My management organized a lovely surprise, a party concert on May 17, my birthday. In Amsterdam I will play 3 days in a row this week, playing 50 solo pieces and duets. June 20 we will do Jazz In De Goffert, a festival presenting several groups. In between this all I was interviewed by several television programs, radio shows, newspapers, magazines. Today I find the Jazz Bulletin, the Dutch Jazz Archive’s magazine, on my doorstep containing an “I Did It My Way”-kind of article on my first 5 decades.
Anyway this all went so different from what I expected before, and apart from the epitaphesque flavor that comes with all the reminiscing I am enjoying every moment of it. When I say “moment” that’s precisely what I try to enjoy. Not before, not after, but celebrating life as a pointillistic painting, being present, dot after dot. Not thinking about how the dots connect or even if they do at all, but making a party of everything that is coming along. In everyday life we seem to be asked to look ahead or back on many occasions and although I think that ruling out too much connection (past, future, things, thoughts) in every situation is a freeing thing to do I am sure that in art, when telling stories, it is utterly essential. So I don’t try to hesitate.
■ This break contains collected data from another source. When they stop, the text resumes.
Relaxed point defects in Ba2Y2O5 (C2/m)

Each is one defect in a periodic cell, named by the atoms that it adds and removes. Nearby atoms may have rearranged, and its site needn't be the most stable one. Unless it was free, the lattice is the bulk crystal's, which may come from another functional.

One interstitial Li atom (Ba32LiO80Y32, charge +1), relaxed in r2SCAN:
145
Lattice="-7.8594 0 11.7846 -12.3456 8.5982 0.0025 -12.3456 -8.5982 0.0025" pbc="T T T"
O -12.341 4.307 0.013
O -12.341 8.591 0.012
Ba -7.876 -4.305 0.138
Ba -20.204 0.005 0.112
Ba -7.876 0.005 0.138
Ba -7.858 4.294 0.11
Ba -14.041 6.448 0.138
Ba -14.052 -6.494 0.15
Ba -14.05 -2.149 0.162
Ba -14.052 2.195 0.15
O -14.794 -4.333 1.593
O -8.651 -2.15 1.626
O -20.984 -2.15 1.598
O -14.794 0.034 1.593
O -2.474 -0.011 1.629
O -20.988 2.135 1.637
O -8.642 2.163 1.634
O -14.82 4.309 1.631
O -18.086 -4.299 2.232
O -18.086 0.001 2.232
O -11.923 -6.462 2.268
O -11.938 -2.149 2.252
O -5.763 0.002 2.259
O -11.923 2.163 2.268
O -18.109 4.297 2.261
O -11.913 6.449 2.266
Y -12.567 -4.316 2.441
Y -18.749 -2.149 2.362
Y -6.416 -2.149 2.438
Y -12.567 0.017 2.441
Y -18.757 2.145 2.438
Y -6.411 2.155 2.435
Y -24.925 -0.014 2.456
Y -12.579 4.314 2.454
Y -16.018 -4.321 3.406
Y -22.195 -2.15 3.446
Y -16.018 0.022 3.407
O -16.608 -2.15 3.501
Y -9.871 -2.15 3.466
Y -3.709 -0.006 3.458
Y -22.208 2.133 3.476
Y -9.862 2.165 3.473
Y -16.055 4.305 3.461
O -16.701 -6.452 3.637
O -10.521 -4.307 3.635
O -10.521 0.008 3.635
O -16.701 2.153 3.637
O -16.709 6.448 3.648
O -22.864 -0.011 3.66
O -10.518 4.31 3.658
O -19.966 -2.149 4.235
O -13.806 -4.302 4.264
O -7.638 -2.149 4.276
O -26.153 -0.005 4.29
O -13.805 0.004 4.264
O -19.964 2.129 4.292
O -7.618 2.171 4.29
O -13.807 4.305 4.288
Ba -14.538 -2.149 5.742
Ba -14.582 -6.451 5.756
Ba -20.747 -4.275 5.789
Ba -17.849 -2.149 5.772
Ba -20.747 -0.024 5.789
Ba -8.409 0.001 5.758
Ba -14.582 2.151 5.756
Ba -20.755 4.298 5.761
Ba -14.589 6.449 5.755
O -16.302 -4.307 5.873
O -22.412 -2.15 5.935
O -10.114 -2.15 5.884
O -16.301 0.008 5.873
O -3.955 0.019 5.883
O -22.442 2.139 5.911
O -10.097 2.16 5.909
O -16.3 4.28 5.886
Ba -17.956 -6.44 6.01
Ba -11.785 -4.304 6.02
Ba -24.141 0.002 6.036
Ba -11.785 0.004 6.02
Ba -17.956 2.141 6.011
Ba -11.795 4.296 6.034
Ba -17.975 6.449 6.028
O -24.901 -2.15 7.522
O -12.583 -2.15 7.504
O -6.405 0.024 7.506
O -12.582 2.138 7.511
O -24.928 2.159 7.514
O -18.751 4.275 7.508
O -18.796 -3.935 7.596
O -18.796 -0.363 7.596
O -15.883 -6.432 8.138
O -15.863 -2.149 8.127
O -9.688 -0.006 8.14
O -15.883 2.134 8.138
O -22.034 4.306 8.142
O -15.855 6.449 8.138
O -22.032 -4.304 8.216
O -22.032 0.005 8.216
Y -16.513 -4.272 8.328
Li -19.066 -2.15 8.269
Y -22.69 -2.149 8.337
Y -10.346 -2.149 8.323
Y -28.858 0.005 8.324
Y -16.513 -0.026 8.328
Y -10.355 2.132 8.331
Y -22.701 2.167 8.333
Y -16.513 4.294 8.321
Y -26.151 -2.15 9.345
Y -13.802 -2.15 9.347
Y -7.625 -0.021 9.344
Y -13.815 2.134 9.343
Y -26.16 2.165 9.345
Y -19.971 4.32 9.347
O -20.636 -6.491 9.534
Y -20.025 -4.382 9.452
O -14.483 -4.287 9.519
O -20.495 -2.15 9.507
O -26.796 0.008 9.508
O -14.483 -0.012 9.52
Y -20.025 0.083 9.452
O -20.636 2.191 9.534
O -14.45 4.291 9.505
O -20.634 6.449 9.527
O -17.753 -4.321 10.167
O -23.89 -2.149 10.178
O -11.573 -2.149 10.16
O -30.081 -0.001 10.162
O -17.753 0.022 10.167
O -11.576 2.125 10.165
O -23.921 2.174 10.168
O -17.735 4.3 10.159
Ba -24.68 -4.318 11.622
Ba -24.68 0.019 11.622
Ba -18.503 -6.488 11.685
Ba -18.511 -2.149 11.686
Ba -12.356 -0.013 11.659
Ba -18.503 2.188 11.685
Ba -24.702 4.312 11.662
Ba -18.512 6.449 11.657
O -20.218 -4.312 11.773
O -26.378 -2.149 11.76
O -14.049 -2.15 11.78
O -20.218 0.013 11.773
O -14.046 2.144 11.772
O -26.391 2.155 11.775

One interstitial C atom (Ba16CO40Y16, charge +2), loosely relaxed in r2SCAN:
73
Lattice="3.9297 -8.5982 -5.8923 -3.9297 -8.5982 5.8923 -12.3456 0 0.0025" pbc="T T T"
Ba -3.924 -8.603 -5.798
O -4.72 -10.748 -4.274
O 1.528 -8.483 -4.265
O -4.706 -6.443 -4.261
C 0.209 -10.988 -3.809
Y -2.581 -10.752 -3.551
O -7.964 -10.736 -3.576
O -1.817 -8.621 -3.554
O -7.995 -6.43 -3.639
Y -2.506 -6.446 -3.482
Y -8.623 -8.584 -3.434
O -0.068 -10.788 -2.507
Y 0.278 -8.429 -2.467
Y 0.234 -4.278 -2.524
Y -5.932 -10.725 -2.411
Y -5.932 -6.425 -2.426
O -6.568 -12.923 -2.288
O -6.568 -8.571 -2.252
O -0.42 -6.388 -2.256
O -6.622 -4.293 -2.257
Y 0.177 -13.14 -2.187
O -9.937 -13.13 -1.765
O -3.666 -10.741 -1.641
O -9.866 -8.558 -1.605
O -3.682 -6.402 -1.604
O -9.943 -4.304 -1.62
Ba -4.482 -12.927 -0.203
Ba -10.623 -10.735 -0.192
Ba -4.49 -8.577 -0.165
O -0.05 -8.626 -0.162
Ba -4.504 -4.252 -0.173
Ba -10.629 -15.172 -0.074
O -0.037 -12.885 -0.051
Ba -10.645 -6.433 -0.117
Ba -10.644 -2.165 -0.109
O -6.278 -2.187 -0.059
O -6.192 -15.08 -0.012
O -6.177 -10.769 -0.043
O -6.162 -6.411 0.009
Ba -1.622 -2.005 -0.021
O -12.294 -0.014 -0.006
Ba -1.731 -15.082 0.145
Ba -7.888 -12.938 0.11
Ba -1.727 -10.723 0.136
Ba -7.848 -8.596 0.125
Ba -1.665 -6.493 0.087
Ba -7.889 -4.328 0.111
O -0.21 -4.28 0.168
O -8.666 -10.775 1.549
O -2.464 -12.872 1.58
O -2.438 -8.594 1.584
O -8.638 -6.472 1.61
O -2.873 -3.378 1.906
O -5.754 -12.908 2.183
O -11.926 -10.757 2.162
O -5.744 -8.623 2.213
O -11.896 -6.486 2.224
Y -12.596 -12.894 2.438
Y -6.426 -10.768 2.363
Y -12.568 -8.614 2.441
Y -6.43 -6.482 2.423
O -5.725 -4.293 2.393
Y -12.428 -4.306 2.468
Y -9.882 -10.761 3.402
Y -3.662 -8.656 3.406
Y -9.833 -6.513 3.467
O -4.328 -10.767 3.562
O -10.538 -8.63 3.611
O -4.353 -6.564 3.631
O -7.659 -10.776 4.214
O -13.784 -8.663 4.256
O -7.631 -6.53 4.268
Ba -8.438 -8.7 5.793

One interstitial C atom (Ba16CO40Y16, charge +4), loosely relaxed in r2SCAN:
73
Lattice="3.9297 -8.5982 -5.8923 -3.9297 -8.5982 5.8923 -12.3456 0 0.0025" pbc="T T T"
Ba -3.935 -8.49 -5.766
O 1.505 -8.571 -4.293
O -4.701 -6.497 -4.197
O -8.016 -10.821 -3.639
O -1.727 -8.561 -3.631
O -7.982 -6.483 -3.631
Y -2.248 -10.725 -3.482
Y -8.661 -8.504 -3.444
Y -2.508 -6.482 -3.4
Y 0.2 -4.384 -2.731
Y 0.246 -12.907 -2.427
Y 0.274 -8.574 -2.449
Y -5.95 -6.467 -2.391
O -0.351 -10.737 -2.293
O -6.62 -4.313 -2.265
O -6.698 -12.858 -2.181
O -6.682 -8.631 -2.21
Y -5.994 -10.715 -2.138
O -0.43 -6.402 -2.136
O -3.828 -10.72 -1.966
O -9.981 -4.513 -1.816
O -9.853 -8.624 -1.623
O -3.705 -6.478 -1.558
O -9.94 -12.901 -1.483
Ba -10.243 -2.037 -1.305
Ba -4.544 -12.968 -0.247
Ba -10.634 -6.475 -0.209
Ba -10.671 -15.065 -0.082
Ba -10.701 -10.743 -0.083
Ba -4.544 -8.566 -0.081
Ba -4.445 -4.32 -0.133
O -6.213 -15.075 -0.032
O -0.036 -12.871 -0.001
O -0.006 -8.615 -0.01
O -6.199 -6.443 0.014
Ba -1.687 -15.059 0.055
O -6.174 -10.725 0.054
Ba -1.768 -10.748 0.073
Ba -7.9 -4.343 0.108
O -6.432 -2.135 0.125
Ba -1.626 -2.078 0.122
Ba -7.932 -8.592 0.234
Ba -1.746 -6.585 0.179
Ba -7.914 -12.931 0.291
O -11.582 -3.668 0.596
O -9.887 -2.354 1.323
O -2.533 -12.907 1.429
C -11.11 -2.751 1.366
O -2.516 -8.685 1.617
O -8.658 -6.38 1.602
O -2.314 -4.35 1.606
O -8.674 -10.754 1.68
O -11.883 -6.401 2.128
O -5.793 -12.932 2.204
O -5.689 -4.286 2.238
Y -12.554 -12.969 2.335
O -5.784 -8.601 2.326
Y -12.503 -8.526 2.346
O -12.13 -10.754 2.435
Y -6.428 -6.409 2.417
Y -6.446 -10.762 2.485
Y -12.69 -4.494 2.687
Y -3.791 -8.501 3.429
Y -9.872 -6.437 3.423
Y -9.899 -10.756 3.487
O -4.308 -10.844 3.623
O -10.514 -8.582 3.579
O -4.371 -6.414 3.595
O -13.682 -8.219 4.144
O -7.658 -6.45 4.244
O -7.682 -10.769 4.34
Ba -8.407 -8.565 5.727
O -3.875 -8.66 5.793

For my three birthday gigs at the Roode Bioscoop on June 5, 6 and 7 I invited everyone to contribute titles for 50 improvisations of 50 seconds. Many suggestions did come my way and so far I have selected these: Aphorism, Arrrggghhh, Assembly Hall, Bandicoot, Beeflabelingsupervisiontasktransferlaw, Blowing Bubbles, Busybody, Cannon, Compassion, Drivel, Epitaph, Ex, Fado, Flap-turd, Flibbertigibbet, Glee, Grace, Gypsum Flight, Hongeo, Ice Saints, Immersion, Lightly Slim, Linkages, Loquacity, Loser, Love, Manufacturability Coefficient, Mendacity, More Disastrous, Nope, Opacity, Parallel Sales, Penalty Stroke, Psychedelic Slide, Purgatory, Quadrille Tea, Racy, Railway Junction Back-And-Forth Slider, Restriction, Rötzentötz, Sander, Surprise Orgasm, Sweetie, Syzygy, Umbrella, Us, Vivacity, Washcloth, Wondrous, Zanzibar.
50-seconds improvisations do not leave a lot of room for warming up. Normally having some time to get used to the room, the moods of your fellow players, the audience can contribute to a nice concert. I remember an exhausting set Wilbert de Joode, Michael Vatcher and I played at the Velvet Lounge, Chicago, with the fantastic saxophonist Fred Anderson in 2009; he was 80 and extremely energetic! No warming up whatsoever, as if there was no time to lose. Talking about influential experiences: this was one. Not that I hadn’t heard musicians taking no time to feel the circumstances before really taking of – I have visited several Cecil Taylor concerts, to name another vulcanesque player extraordinaire – but being part of that as an interlocutor was something else. From that moment on I realized that whatever happens I have to grab it to make the moment pleasurable. Not worrying about the fact that perhaps later on I would not characterize it as having been satisfying after all. Expectations or fears for later can ruin the moment and unfortunately now is all there is to grab for the players as well as the audience. Not grabbed in the moment is not grabbed at all. This is how music, whit frequencies floating around as only medium (when Elvis left the building he really left the building) differs from an art form like painting.
While making music I try to stay away from too much warming up, if any.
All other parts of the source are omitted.